Logging, Fishing, Farming
Most in the town speak Norwegian first and English when necessary. Nearly all of the regions of Norway were represented among the immigrants, except the more urban southern area around Oslo. This Norwegian identity persisted for several decades until World War II opened the door to increased growth and suburbanization.
In the early years the residents built a diversified economy based on the bountiful land in which they had settled. They made a living out of combinations of logging, fishing, farming, and a cluster of small businesses in town. Few roads crisscrossed the Kitsap Peninsula in the first half of the twentieth century, so water transportation served to carry people and produce around the area and across Puget Sound to Seattle. A number of steamer companies competed fiercely between 1893 and 1924.
Twice farmers formed co-operatives to bypass the private companies they felt charged too much. In the end, Kitsap County Transportation Company outlasted all the others and provided steamer service until they lost their customers to automobiles and newly built roads in the 1940s and 1950s.
Changing Times
The changes in the economic landscape of Kitsap County during World War II transformed the community.
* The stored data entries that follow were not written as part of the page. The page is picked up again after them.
Machine-learning estimates, not calculations

Within ML-r²SCAN+rVV10, the body-centered cubic Nb(110)/L12 NbRh$_3$(100) interface is found to have an interfacial work of separation of 5.55 J m⁻². Within ML-r²SCAN+rVV10, the cubic InAs(110)/tetragonal PrOBr(001) interface is found to have an interfacial work of separation of 0.27 J m⁻². Within ML-r²SCAN+rVV10, the face-centered cubic Rh(111)/cubic perovskite SrMnO$_3$(111) interface (remark: this method failed a lab check: work of separation) is found to have an interfacial work of separation of 2.29 J m⁻². an Y(0001) coating on BaF$_2$(110) was studied in ML-r²SCAN+rVV10 (remark: this method failed a lab check: a work of adhesion's change between two substrates), where its interfacial work of separation equals 0.83 J m⁻². Within ML-r²SCAN+rVV10, Pm-3m CoAl(110) on R-3c LaCuO3(11-20) is found to have an interfacial work of separation of 3.8 J m⁻². the oP$_{10}$-CrB$_4$(101)/tetragonal WO$_3$(001) interface was studied in ML-r²SCAN+rVV10 (remark: this method failed a lab check: work of separation), where its interfacial work of separation equals 1.5 J m⁻². P41212 MgAs4(100) on Pca21 CoAsS(010) was studied in ML-r²SCAN+rVV10, where its interfacial work of separation equals 0.44 J m⁻². Within ML-r²SCAN+rVV10, the tetragonal CaHI(001)/tetragonal Ga$_2$AsP(100) [zincblende (110)] interface is found to have an interfacial work of separation of 0.18 J m⁻². the monoclinic MoTe$_2$(001)/rhombohedral MoB$_2$(10-11) interface was studied in ML-r²SCAN+rVV10, where its interfacial work of separation equals 1.53 J m⁻². P4/mbm Hf3Si2(100) on Pmn21 Ag3PSe4(110) was studied in ML-r²SCAN+rVV10 (remark: this method failed a lab check: work of separation), where its interfacial work of separation equals 2.79 J m⁻². Within ML-r²SCAN+rVV10, the tetragonal MoSi$_2$(110)/hexagonal HfB$_2$(10-11) interface is found to have an interfacial work of separation of 3.79 J m⁻². Within ML-r²SCAN+rVV10, the orthorhombic MoP$_2$(010)/TaN(10-10) (P-6m2) interface is found to have an interfacial work of separation of 0.71 J m⁻². the hexagonal MoC(11-20)/body-centered cubic Ta(100) interface was studied in ML-r²SCAN+rVV10, where its interfacial work of separation equals 4.89 J m⁻². Within ML-r²SCAN+rVV10, the hexagonal Zr$_5$Si$_3$(10-10)/tetragonal ZrSiSe(001) interface is found to have an interfacial work of separation of 2.08 J m⁻². the cubic ZrN(100)/cubic ErSb(100) interface was studied in ML-r²SCAN+rVV10, where its interfacial work of separation equals 1.32 J m⁻². Pbcn W2C(010) on P-31m SrSb2O6(11-20) was studied in ML-r²SCAN+rVV10 (remark: this method failed a lab check: work of separation), where its interfacial work of separation equals 3.88 J m⁻². the B1 MgO(100)/tetragonal MnO$_2$(100) interface was studied in ML-r²SCAN+rVV10, where its interfacial work of separation equals 1.08 J m⁻². the tetragonal ZrH$_2$(101)/hexagonal Ta$_2$AlC(0001) interface was studied in ML-r²SCAN+rVV10, where its interfacial work of separation equals 3.44 J m⁻². Pnma Cr3C(001) on P63/mmc Sr(10-11) was studied in ML-r²SCAN+rVV10, where its interfacial work of separation equals 2.41 J m⁻². Within ML-r²SCAN+rVV10, P-3m1 Co2AlSi2(0001) on R-3m Sb(0001) is found to have an interfacial work of separation of 0.68 J m⁻². the cubic LuPd(110)/monoclinic CuAl(001) interface was studied in ML-r²SCAN+rVV10, where its interfacial work of separation equals 2.65 J m⁻². Within ML-r²SCAN+rVV10, the cubic YIr$_2$(100)/hexagonal Ti(0001) interface is found to have an interfacial work of separation of 5.11 J m⁻². Within ML-r²SCAN+rVV10, the body-centered cubic Na(111)/WC-type ZrTe(10-11) interface is found to have an interfacial work of separation of 0.83 J m⁻². Within ML-r²SCAN+rVV10, the C49 HfGe$_2$(010)/tetragonal Mo$_2$B(001) interface is found to have an interfacial work of separation of 4.56 J m⁻².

Surrogate-model predictions

Within ML-predicted r2SCAN, Si-site Sn with an adjacent Si vacancy in charge state +2 in SiC (P63mc) (4H) is found to have a kinetic barrier to long-range diffusion of 5.81 eV.

F substituting for O paired with an extra, interstitial Cu atom in θ-Al2O3 was studied in ML-HSE06 (remark: shallow levels aren't counted), where its transition level above valence band (0/-2) equals 6.47 eV.

I_Si bound to a nearest-neighbour Si vacancy in orthorhombic NiSi was studied in surrogate r2SCAN, where its rate-limiting migration barrier equals 1.87 eV.

P_Ge bound to a nearest-neighbour Ge vacancy in the +1 charge state in germanium was studied in surrogate r2SCAN, where its activation energy for migration equals 1.31 eV.

Within surrogate HSE06, N occupying one O site as a nearest neighbour of As on the O sublattice in monoclinic HfO2 (remark: shallow levels aren't counted) is found to have a position of the 0/-2 level above the VBM of 3.16 eV.

Within ML-estimated HSE06, the H_i defect paired with the Na-on-Cu substitution at nearest-neighbour distance in cuprite (Cu2O) is found to have a neutral-state association energy of 0.19 eV.

Within ML-predicted HSE06, the In_Ti-Sc_Ti pair in rutile (TiO2) is found to have a binding energy (positive if they attract) (In_Ti(+1) + Sc_Ti(0) → In_Ti–Sc_Ti(+1)) of 0.42 eV.

Within ML-predicted HSE06, La occupying one Ga site next to the Fe_Ga substitutional defect in β-Ga2O3 (C2/m) is found to have a binding energy (positive if they attract) (Fe_Ga(-1) + La_Ga(0) → Fe_Ga–La_Ga(-1)) of 0.16 eV.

All values below are estimates from a machine-learned model of what the named method would give, not calculations or measurements. Some random noise has been added.

What does ML-HSE06 give for the stepwise interstitial binding energy of the Ta interstitial bound to a vacancy whose nearest neighbours include four C in silicon (remark: all defects neutral)? 3.83 eV.
Result for an interstitial O atom with the Al_i defect as its nearest neighbour in SiGe, ordered as zinc blende (the real alloy is random), ML-HSE06 level, binding energy (cost of moving the two defects far apart, all species neutral): 1.24 eV.
The ML-HSE06 defect-pair binding energy (all species neutral, positive for attraction) for Na at a site normally held by Si next to H at an interstitial site in SiGe, ordered as zinc blende (the real alloy is random) is about 2.3 eV.
For Cu(111) on B-ended aluminium diboride-type NbB2(0001) with B impurities at 8.0e14 cm⁻² trapped beneath the film (remark: not checked against measurements), ML-r2SCAN gives the relaxed adhesion energy (work per area to split the interface, minimized over which surface keeps the impurity) as about 2.2 J/m².
Estimated by a model fitted to DFT

Q: What does surrogate HSE06 give for a copper atom occupying a zinc site paired with lanthanum replacing a zinc atom in wurtzite ZnO in P63mc (remark: shallow levels aren't counted)?
A: The thermodynamic +1/0 level above the valence band is 2.23 eV.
Estimated by a model fitted to DFT

Within surrogate HSE06, interstitial F directly beside a single As atom replacing Hf in HfO2 (Pca21) is found to have a binding energy (positive if they attract) (As_Hf(+1) + F_i(+1) → As_Hf–F_i(+2)) of 0.25 eV. Be at an interstitial site paired with substitutional Pt on the Si site at nearest-neighbour distance in diamond cubic Si (Fd-3m) was studied in surrogate HSE06, where its reaction energy gain for Pt_Si(0) + Be_i(+1) → Pt_Si–Be_i(+1) equals 1.18 eV.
Surrogate-model predictions

Crystal	Case	Method	Binding energy (positive if they attract) (C_O(0) + Hf_Al(+1) → C_O–Hf_Al(+1)) [eV]
θ-Al2O3	C on O's site next to Hf on Al's site	surrogate HSE06	0.05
These calculated values have been blurred a little, so none is exact.

Q: What is the approximate HSE06 E_mig along [0 0 1] for S migration by the vacancy mechanism in SiO2 (P3221, α-quartz, on O's site, paired with a vacancy of O, charge 0) (remark: At the highest saddle the closed shell isn't the lowest electronic state)? A: about 5.08 eV.
Next is migration of the Na interstitial in ordered crystalline InGaZnO4 (q = +1), where approximate HSE06 puts the E_mig along [0 1 0] at about 0.93 eV.
For migration of the Ta interstitial in bixbyite Y2O3 (q = +5) (remark: r2SCAN's barrier changed by -0.42 eV from the smaller supercell to the larger, so it may not be converged in the cell's size; In r2SCAN a form with the displaced host atom further from the guest, or the host further rearranged, lies up to 0.8 eV below the lowest compact form), the approximate HSE06 energy barrier for three-dimensional migration is 1.3 eV.
The value we adopt for the approximate r2SCAN energy barrier for three-dimensional migration of migration of the Sb interstitial in garnet Y3Al5O12 (q = +5) (remark: In r2SCAN a form with the displaced host atom further from the guest, or the host further rearranged, lies up to 0.6 eV below the lowest compact form) is about 2.7 eV.
Here the E_mig along [0 0 1] for migration of the B interstitial in ordered ferroelectric Hf0.5Zr0.5O2 (q = -1) is given by approximate r2SCAN as about 1.05 eV.
The approximate HSE06 functional places the energy barrier for three-dimensional migration for migration of the Ag interstitial in ordered zinc blende In0.5Ga0.5As (q = +1) at 0.42 eV.
At the approximate HSE06 level, the energy barrier for three-dimensional migration for Na migration by the interstitial mechanism in CdTe (F-43m, zinc-blende, charge +1) is about 0.8 eV.
Within the approximate HSE06 approximation, the energy barrier for migration within the (0 0 1) plane for migration of the Be interstitial in hexagonal La2O3 (q = +2) (remark: The lowest form's or the saddle's largest moves, in the smaller cell and then in HSE06, add up to over 0.8 Å, so HSE06's value is less sure) takes the value about 0.89 eV.
The predicted energy barrier for three-dimensional migration for F migration by the interstitial mechanism in GaSb (F-43m, zinc-blende, charge -1), using approximate HSE06, is about 0.48 eV.
Evaluating the energy barrier for three-dimensional migration for the Zr–vacancy pair moving on the Al sublattice in wurtzite AlN (q = -2) with approximate r2SCAN gives about 3.05 eV.
The approximate r2SCAN result for the E_mig along [0 0 1] of migration of the Pd interstitial in α-quartz GeO2 (q = 0) is 0.36 eV.
Applied to Li migration by the interstitial mechanism in Al2O3 (C2/m, θ-phase, charge +1), approximate r2SCAN gives the E_mig along [0 1 0] as 0.89 eV.
For the energy barrier for three-dimensional migration of the Mn–vacancy pair moving on the Ta sublattice in rock salt TaC (remark: The lowest form has the vacancy as far from the guest as the definition allows, so they may repel, and be kept together only by the definition), approximate r2SCAN yields about 4.7 eV.

Estimated by a model fitted to DFT

With ML-estimated hybrid DFT (HSE06), we obtain for W on Al's site next to Zn on La's site in rhombohedral LaAlO3 [R-3c] a binding energy (W_Al[1+] + Zn_La[1-] → (W_Al-Zn_La)[0], positive means attraction) of 0.54 eV.
With ML-estimated hybrid DFT (HSE06), we obtain for a N_O-Li_i pair in rutile SnO2 a binding energy (N_O[4+] + Li_i[1+] → (N_O-Li_i)[5+], positive means attraction) of -1.09 eV.
With surrogate hybrid DFT (HSE06), we obtain for a Cu_Si-Fe_i pair in low quartz (SiO2) a binding energy (Cu_Si[2-] + Fe_i[1+] → (Cu_Si-Fe_i)[1-], positive means attraction) of 3.89 eV.
With estimated hybrid DFT (HSE06), we obtain for a v_Ga-v_Ga pair in beta-Ga2O3 [C2/m, #12] a binding energy (v_Ga[3-] + v_Ga[3-] → (v_Ga-v_Ga)[6-], positive means attraction) of -1.83 eV.
With ML-estimated hybrid DFT (HSE06), we obtain for Na on Zn's site next to interstitial F in zinc-blende ZnS [F-43m] a binding energy (neutral pair from neutral constituents, positive means attraction) of 1.26 eV.
With ML-estimated hybrid DFT (HSE06), we obtain for a Sr_Zn-Be_i pair in ZnO a binding energy (Fermi level at the valence band maximum, positive means attraction) of 0.18 eV.
Calculations on a C_i-Li_i pair in c-BN with ML-estimated hybrid DFT (HSE06) yield a binding energy (Fermi level at the conduction band minimum, positive means attraction) of 3.38 eV.
Calculations on a Te_As-F_i pair in CuAu-I ordered InGaAs2 [P-4m2, #115] (ordered alloy) with surrogate hybrid DFT (HSE06) yield a binding energy (neutral pair from neutral constituents, positive means attraction) of 1 eV.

README: all listed values are machine-learned estimates of what the stated method would give and should not be cited as calculations or measurements. Some random noise has been added.

Evaluating the best-site segregation energy (interface minus semiconductor interior) for P on the Ge sublattice at the interface of a-PrYO<sub>3</sub> on Ge (100) (remark: an idealized interface; a learned potential made the glass) with estimated r2SCAN gives -1.1 eV.
As for one Fe atom in an interstitial position located at the Si (110)/HfGe (FeB type) boundary (remark: an idealized interface), the segregation energy (best interface site versus semiconductor bulk, negative values favour pile-up) with estimated r2SCAN comes out at -2.93 eV.
Evaluating the interfacial dopant segregation energy for an interstitial Ni atom where Ti<sub>2</sub>Ga<sub>3</sub> (relaxed from COD 1522704) meets Si (111) (remark: an idealized interface) with estimated r2SCAN gives -1.18 eV.
The short answer is that the estimated r2SCAN interfacial segregation energy (energy at the preferred interface site, taking the semiconductor interior as zero) for an extra Na atom between lattice sites at the interface of PdSn (relaxed from COD 9008938) on Si (111) (remark: an idealized interface) is -2.1 eV.
Checked the estimated r2SCAN interface segregation energy (referenced to the dopant inside the semiconductor, negative if the best interface site attracts it) for Sn occupying one Si site sitting between the Ru film and the Si (110) surface (remark: an idealized interface) and got -0.64 eV.
Checked the estimated r2SCAN interfacial segregation energy for Ti<sub>5</sub>Si<sub>3</sub> on Ge (100) with the Sc_i defect at the interface (remark: an idealized interface) and got -2.2 eV.
The predicted dopant segregation energy (best interface site relative to the semiconductor interior, negative if the interface is preferred) for interstitial Nb at the boundary between Si (100) and a film of YIr (remark: an idealized interface), using estimated r2SCAN, is -1.74 eV.
Within the estimated r2SCAN approximation, the dopant segregation energy (best interface site relative to the semiconductor interior, negative if the interface is preferred) for Ga substituting for Si at the interface of SiGe (100) with an overlayer of Lu (remark: an idealized interface) takes the value -0.3 eV.
Every entry in this file is a machine-learned estimate of what the listed functional would return, not a calculated or measured result. Some random noise has been added.

Note that the surrogate HSE06 binding energy (drop in energy from two distant neutral defects to one neutral pair) for ZnSe (F-43m) with a single Ag interstitial sitting right next to the Fe_Zn substitutional defect is about 1.2 eV.
With the surrogate r2SCAN functional, the segregation energy (minimum dopant energy over interface sites minus its energy within the semiconductor) for an extra S atom between lattice sites at the interface between V3Ge (relaxed from COD 1538974) and SiGe(001) (remark: an idealized interface) works out to -2.2 eV.
Our surrogate r2SCAN+rVV10 estimate of the relaxed work of adhesion for Au(001) bonded to Ru-ended caesium chloride-type RuSi(111) with S at a coverage of 2/3 ML in between (remark: this method has passed no lab check, and failed one on pairs that react) is 0.6 J/m².
Applied to silicon containing a single Au interstitial attached to a vacancy decorated with three Sb on adjacent substitutional sites, surrogate HSE06 gives the sequential binding energy (energy with which the preformed neutral cluster holds one further neutral interstitial) as 3.4 eV.
For F at an interstitial site at the interface of Sr (fcc) on Si(110) (remark: an idealized interface), the surrogate r2SCAN minimum segregation energy (interface minus semiconductor interior, at the most favourable site) is -4.30 eV.
With the surrogate HSE06 functional, the pairwise binding energy for the Cr_i defect next to substitutional Na on the Ge site in SiGe, ordered as zinc blende (the real alloy is random) (remark: all defects neutral) works out to 2.2 eV.
[surrogate HSE06] The pair stabilization energy (energy saved by combining two neutral defects into a neutral complex) for SiC (P63mc) containing Re substituting for Si and an interstitial Hf atom as nearest neighbours is about 3.0 eV.
The surrogate r2SCAN prediction for the interfacial work of separation (both surfaces relaxed, impurity retained by the one that binds it more strongly) of Pt(111) on La-ended X1 oxyorthosilicate-type La2SiO5(010) with Mg impurities at 1.1e15 cm⁻² where the two meet (remark: not checked against measurements) is about 1.60 J/m2.
Surrogate r2SCAN | substitutional Mg on the Ge site at the interface of Sb on Ge(001) (remark: an idealized interface) | interface segregation energy | -1.80 eV
With exchange and correlation described by surrogate r2SCAN+rVV10, the relaxed work of separation (impurity left on the energetically preferred surface) for Sn(100) on TaSi2(10-11) (C40 structure) with Mn impurities at 1.4e15 cm⁻² between them (remark: this method has passed no lab check, and failed one on pairs that react) is 2.8 J/m2.
What does surrogate r2SCAN give for the relaxed separation energy per unit area of the In(101)/B-ended aluminium diboride-type VB2(0001) interface after the addition of 4.3 atoms/nm² of F (remark: not checked against measurements)? 1.3 J/m2.
At the surrogate r2SCAN level, the interfacial dopant segregation energy for a single S interstitial at the buried interface of Pt3Si (cementite type)-covered SiGe(001) (remark: an idealized interface) is -2.98 eV.
Surrogate HSE06 predicts the defect binding energy (pair and separate parts all uncharged, positive means bound) for Mo substituting for Ga and Sb substituting for As side by side in zinc-blende GaAs to be 0.26 eV.

Estimated by a model fitted to DFT

## Ti$_{3}$AlC(100)/YSb(100) stack
ML-estimated r2SCAN+rVV10 results
work of separation: 1.63 J/m²

## tetragonal BaTiO$_{3}$(100)/orthorhombic SrZrO$_{3}$(010) stack
ML-estimated r2SCAN+rVV10 results
work of separation: 3.06 J/m²

## Rh(111)/NbTe$_{4}$(100) stack
ML-estimated r2SCAN+rVV10 results
work of separation: 1.74 J/m²

## FeNi(001)/PbSb$_{2}$O$_{6}$(10$\bar{1}$2) stack
ML-estimated r2SCAN+rVV10 results
remark: this method failed a lab check: work of separation
work of separation: 2.97 J/m²

## CaGeN$_{2}$(001)/SiO$_{2}$(001) (I$\bar{4}$2d) stack
ML-estimated r2SCAN+rVV10 results
work of separation: 2.48 J/m²

## ZrH$_{2}$(112)/Sc$_{2}$C(01$\bar{1}$1) stack
ML-estimated r2SCAN+rVV10 results
work of separation: 2.44 J/m²

## IrSi(101)/Pd$_{7}$Se$_{4}$(110) stack
ML-estimated r2SCAN+rVV10 results
work of separation: 2.56 J/m²

## NbB$_{2}$(10$\bar{1}$1)/CaTiO$_{3}$(100) stack
ML-estimated r2SCAN+rVV10 results
remark: this method failed a lab check: work of separation
work of separation: 1.18 J/m²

Estimated by a model fitted to DFT

[ML-predicted HSE06] beta-Ga2O3 [C2/m], Cu-on-Ga substitution immediately neighbouring a single N atom replacing O: E_B (neutral) = 0.99 eV
[estimated HSE06] polar orthorhombic HfO2, nearest-neighbor pair of interstitial lithium and barium on the hafnium site: binding energy (positive if they attract) (between neutral defects) = 4.55 eV
[ML-HSE06] θ-Al2O3, Ba replacing an Al atom next to Fe in place of one Al atom: binding energy associated with Ba_Al(+1) + Fe_Al(+1) → Ba_Al–Fe_Al(+2) = 0.14 eV
[estimated HSE06] wurtzite GaN [P63mc], hafnium atom occupying a gallium site paired with a fluorine interstitial: complex binding energy for total charge 0 = 1.03 eV
[ML-predicted HSE06] 4H-SiC, vacancy on the Si sublattice and the Cd_C substitutional defect side by side: complex binding energy for total charge +1 = 5.06 eV
[ML-estimated HSE06] m-ZrO2, complex of C replacing an O atom and In replacing a Zr atom: charge-conserving binding energy for C_O(+6) + In_Zr(-1) → C_O–In_Zr(+5) = 1.72 eV
[surrogate HSE06] diamond cubic Si [Fd-3m], Sb_Si-Zn_Si pair: E_B (neutral) = 1.69 eV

Surrogate-model predictions

We ran ML-estimated HSE06 on the 1NN complex of a single Mg vacancy with substitutional Cl on the O site in rock-salt MgO and found that its pair binding energy (Cl_O(+1) + v_Mg(+1) → Cl_O–v_Mg(+2)) is 1.6 eV.
We ran ML-HSE06 on a nearest-neighbor pair of interstitial Cl and Mg replacing an In atom in zinc-blende InP and found that its fixed-charge binding energy (q = 0) is 0.83 eV.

Machine-learning estimates, not calculations

Pm-3m PrB6(111) on P6/mmm SrAg5(0001); estimated r2SCAN+rVV10; interface separation energy 1.69 J/m2
hexagonal Nb5N6(0001) on corundum-type Mg4Nb2O9(0001); estimated r2SCAN+rVV10 (remark: this method failed a lab check: work of separation); interface separation energy 3.7 J/m2
bcc K(111) on orthorhombic YSi(010); estimated r2SCAN+rVV10; interface separation energy 0.5 J/m2
cubic BaMoO3(110) on tetragonal BaTe2(112); estimated r2SCAN+rVV10 (remark: this method failed a lab check: work of separation); interface separation energy 1.04 J/m2
hexagonal NiAs(10-10) on γ′-Cu3Al(100); estimated r2SCAN+rVV10; interface separation energy 1.97 J/m2
bcc Li(100) on cubic Ba2MgWO6(100); estimated r2SCAN+rVV10 (remark: this method failed a lab check: work of separation); interface separation energy 1.49 J/m2
trigonal Ti6O(0001) on hexagonal Zr(0001); estimated r2SCAN+rVV10; interface separation energy 4.02 J/m2
tetragonal PdHg(101) on fcc Ag(110); estimated r2SCAN+rVV10; interface separation energy 2 J/m2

Rough figures, taken from calculations and perturbed at random.

Property: minimum computed energy of the pair at 4.5 Å relative to the pair at its shortest separation (total charge 0); system: the B_Ga–B_Ga center in GaN; approximate r2SCAN value: about -0.6 eV.
If approximate r2SCAN is used for the F_O–Zn_In center in bixbyite In2O3, the resulting minimum computed energy of the pair at 4.3 Å relative to the pair at its shortest separation (total charge 0) is 0.66 eV.
The approximate r2SCAN functional places the minimum computed energy of the pair at 3.85 Å relative to the pair at its shortest separation (total charge +1) for the As_Si–Sn_Si center in Si at 0.0 eV.
Within approximate r2SCAN, the minimum computed energy of the pair at 4.77 Å relative to the pair at its shortest separation (total charge 0) for F on O's site next to Y on Hf's site in HfZrO4 (Pc, an ordered alloy) comes to about 0.4 eV.
Evaluating the minimum computed energy of the pair at 5.36 Å relative to the pair at its shortest separation (total charge -4) for the Mg_Al–Va_Al center in rhombohedral perovskite LaAlO3 with approximate r2SCAN gives about -0.18 eV.
At the approximate r2SCAN level, the minimum computed energy of the pair at 3.64 Å relative to the pair at its shortest separation (total charge -2) for C on N's site next to Mg on Al's site in wurtzite AlN (P63mc) is about -0.43 eV.
Our approximate r2SCAN estimate of the minimum computed energy of the pair at 2.95 Å relative to the pair at its shortest separation (total charge -1) for the Al_C–Ge_C center in C (#227) is -3.29 eV.
In the case of the C_Ge–Sn_Ge center in Ge, the minimum computed energy of the pair at 5.68 Å relative to the pair at its shortest separation (total charge 0) from approximate r2SCAN is about 0.3 eV.
Approximate r2SCAN predicts the minimum computed energy of the pair at 4.01 Å relative to the pair at its shortest separation (total charge 0) for the Si_Ge–Sn_Ge center in Ge to be about -0.09 eV.
Estimated minimum computed energy of the pair at 3.15 Å relative to the pair at its shortest separation (total charge -1) for the F_O–Va_Be center in alpha-BeO (approximate r2SCAN): 1.3 eV.
Next is Al on Ga's site next to O on N's site in wurtzite GaN (P63mc), where approximate r2SCAN puts the minimum computed energy of the pair at 3.23 Å relative to the pair at its shortest separation (total charge +1) at -0.05 eV.
The approximate r2SCAN value of the minimum computed energy of the pair at 3.62 Å relative to the pair at its shortest separation (total charge -1) for Ge on Si's site next to N on O's site in α-quartz SiO2 (P3221) is about 0.33 eV.
Entry for the F_O–Sn_In center in c-In2O3: approximate r2SCAN minimum computed energy of the pair at 4.11 Å relative to the pair at its shortest separation (total charge +2) = -0.1 eV.
For the Mg_Zr–Va_O center in m-ZrO2, approximate r2SCAN gives the minimum computed energy of the pair at 4.81 Å relative to the pair at its shortest separation (total charge 0) as about 1.1 eV.
Going by approximate r2SCAN, the minimum computed energy of the pair at 4.54 Å relative to the pair at its shortest separation (total charge -2) for the Al_Hf–Sc_Hf center in monoclinic HfO2 (#14) should be -0.1 eV.
The minimum computed energy of the pair at 5.37 Å relative to the pair at its shortest separation (total charge +2) for the Hf_Al–Hf_Al center in rhombohedral perovskite LaAlO3, according to approximate r2SCAN, is -0.30 eV.
Question: For the Sr_Hf–Ta_Hf center in monoclinic HfO2 (#14), what is the minimum computed energy of the pair at 4.54 Å relative to the pair at its shortest separation (total charge -1) in approximate r2SCAN? Answer: about 0.6 eV.
The value we adopt for the approximate r2SCAN minimum computed energy of the pair at 3.22 Å relative to the pair at its shortest separation (total charge 0) of Cl on O's site next to Mg on Al's site in α-Al2O3 (R-3c) is 0.34 eV.
Rough figures, taken from calculations and perturbed at random.

For a system consisting of the Si<sub>0.75</sub>Ge<sub>0.25</sub>/Si(001) heterojunction with Cu incorporated interstitially at the interface (1.69 x 10^14 cm^-2) (remark: the alloy is an ordered stand-in), the approximate HSE06 impurity energy at the interface relative to the Si interior is -0.02 eV.
The approximate HSE06 + SOC result for the change in electron Schottky barrier height of the amorphous Ti<sub>0.50</sub>(Si,Ge)0.50 contact to Si<sub>0.5</sub>Ge<sub>0.5</sub> with Si replaced by P at film site 9 (sample 6, neighbouring atoms 4 Ti, 1 Ge and 1 Si) is about -0.01 eV.
The short answer is that the approximate r²SCAN solute segregation energy at the strongest trapping site for Ag in Ru at 550 K is about -1.07 eV.
Here the (0/-2) thermodynamic transition level above the valence band edge for a nearest-neighbor Va<sub>Ge</sub>–Si<sub>Ge</sub> pair in quartz-type germanium(IV) oxide (remark: Si_Ge–v_Ge(0) has rearranged away from the named sites; the host may rearrange around Si_Ge–v_Ge(0); the host may rearrange around Si_Ge–v_Ge(-2); Si_Ge–v_Ge can rearrange into a lower defect) is given by approximate HSE06 as 4.81 eV.
Density functional theory with approximate r²SCAN+rVV10 with HSE06 band edges puts the valence-band offset (film minus the substrate) for I-43m Li3NbO4(110) on P212121 BaSiO3(001) at -0.43 eV.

The Sunset Park Housing Project brought hundreds of newcomers into the town. A large number of existing residents began to work outside of town at the Naval Undersea Warfare Center in Keyport and at the Puget Sound Naval Station at Bremerton. Continued growth in the county's Department of Defense sites during the Cold War, including the opening of the Naval Submarine Base at Bangor in 1981, brought as many as 20,000 people into the county, many of whom lived in or near Poulsbo.
As much or more influential than the growth tied to the defense industry was the growth of nearby urban areas. In 1940 the Tacoma Narrows Bridge opened, followed by the Agate Pass Bridge in 1950. These routes off the peninsula (via ferry from Bainbridge Island to Seattle) opened the area to development. When populations in Seattle and Tacoma boomed in the latter part of the twentieth century, so did Poulsbo's, jumping 572 percent between 1950 and 2000. As of 2000, the population was more than 6,800.
What was once a pocket of Norwegians on the peninsula is now a diverse community closely connected to other towns on the peninsula and to the region's cities.